What is FIND_IN_SET() performance like? It it something that should be avoided at all costs? I want to search a column that consists of comma-delimited numbers for rows that contain a specific number.

FIND_IN_SET() does not use indexes, so it can become slow. You can try with a regular expression and LIKE:

SELECT `column` FROM `table` WHERE `column` LIKE '123%' AND `column` RLIKE '123[0-9]{0,3}';

See this post for more information:

Thank you but the article you linked to does not mention RLIKE. Do you mean REGEXP?

Thanks! Sorry though, I'm not really experienced in regular expressions and I'm unsure of how the code you provided mimics the behavior of FIND_IN_SET(123, column_name).

I would need it to match on rows where the column value is:
123,456,789
2,4,123
987,123,23

Something like LIKE '123%' would only match on the first.

Thinking I might just stick to find in set because it will only ever need to seek through fewer than 100 rows.

Something like LIKE '123%' would only match on the first.
Yes, you can try this one: LIKE '%123%' to find all rows instead of LIKE '123%'

It sounds like you aren't working to the strengths of the database. MySQL, unlike Oracle, PostgreSQL etc doesn't support arrays, and searching on text is unlikely to be optimal.

I don't know the context of the original query, so it's difficult to suggest a solution, but it could be something like this:

 Tags:
 - id: 1
   name: Programming
 - id: 2
   name: Databases
 - id: 3
   name: Web Development
 - id: 4
   name: Floristry
 - id: 5
   name: Kids TV

 Posts:
 - id: 1
   name: Making pages faster
   tags: [1, 2, 3]
 - id: 2
   name: CBeebies top ten
   tags: [5]

So, to find all posts about Web Development you'd look through all of the posts, filtering on the tags field for the inclusion of 5. In PostgreSQL, using the array type, we'd do something like this:

select * from posts;
┌────┬──────────────┬─────────┐
│ id │     name     │  tags   │
├────┼──────────────┼─────────┤
│  1 │ CBeebies     │ {5}     │
│  2 │ Fast Website │ {1,2,4} │
│  3 │ Programming  │ {4,6}   │
└────┴──────────────┴─────────┘
(3 rows)

Time: 0.282 ms
peter=# select * from posts where tags @> '{5}';
┌────┬──────────┬──────┐
│ id │   name   │ tags │
├────┼──────────┼──────┤
│  1 │ CBeebies │ {5}  │
└────┴──────────┴──────┘
(1 row)

That's fine, but that doesn't give you the benefits of using a relational database. What if someone deletes the Kids TV tag from the tags table? Well, our arrays (or strings full of comma separated values) will point to nothing. That's precisely what we wouldn't want.
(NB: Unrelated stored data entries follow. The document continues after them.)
Rough figures, taken from calculations and perturbed at random

At the approximate HSE06 level, a single F atom replacing O directly beside Zr occupying one Hf site in monoclinic HfO2 shows an equilibrium binding energy at the conduction band's bottom of 0.38 eV.
According to approximate HSE06, a nearest-neighbor pair of a F interstitial and Ge substituting for Ga in wurtzite GaN (remark: F_i can rearrange into a lower defect) has a binding energy in the neutral charge state of 3.58 eV.
According to approximate HSE06, the C_O-Si_Al pair in α-Al2O3 has a ε(+1/0) − E_V of 2.96 eV.
According to approximate HSE06, a complex of As in place of one Si atom and an As_Si substitution in 4H-SiC (remark: a level of As_Si–As_Si(0) may be missing) has a binding energy in the neutral charge state of 0.22 eV.
According to approximate HSE06, a single Sc atom replacing Hf and C substituting for O on neighbouring sites in HfZrO4 (space group Pc) (an ordered alloy) has an energy of the +2/+1 transition above the valence band top of 3.72 eV.
According to approximate HSE06, O at an interstitial site immediately neighbouring the H_i defect in silicon has a complex binding energy for total charge -1 of 0.5 eV.
According to approximate HSE06, a complex of Al at a Ga site and the O vacancy in beta-Ga2O3 (space group C2/m) (remark: Al_Ga–v_O(+2) has rearranged away from the named sites) has a binding energy evaluated at mid-gap of 0.25 eV.
According to approximate HSE06, one Li atom in an interstitial position as a nearest neighbour of Mg substituting for Si in quartz (SiO2) (space group P3221) (remark: the host may rearrange around Mg_Si(0)) has a neutral-state association energy of 6.73 eV.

What should really be going on here is that we should, rather than an 'array', be storing that data in a link table.

create table post_tags (
  id serial primary key, 
  tag_id integer references tags(id),
  post_id integer references posts(id)
);

The references clauses for the post_id and tag_id fields indicate that a foreign key will be created. A foreign key is a field in one table that uniquely identifies a row of another table. They can be configured to cascade or restrict operations done to either side of the relationship.

So, you could configure it to, when you delete your Programming tag, it could cascade that deletion to all Programming posts or (more sensibly) restrict the deletion!

Now that we have a link table in place, our query is actually quite simple and fast (once we've added indexes, at least)

select
   p.name as "post name",
   t.name as "tag name"
from
  posts p
  inner join post_tags pt on p.id = pt.post_id
  inner join tags t on pt.tag_id = t.id
where
  t.name = 'Kids TV';

┌───────────┬──────────┐
│ post name │ tag name │
├───────────┼──────────┤
│ CBeebies  │ Kids TV  │
└───────────┴──────────┘
(1 row)

Time: 0.732 ms

Now, we have a extremely fast query, safe data with enforced integrity and we're not relying on any text manipulation, regular expressions or vendor-specific functionality.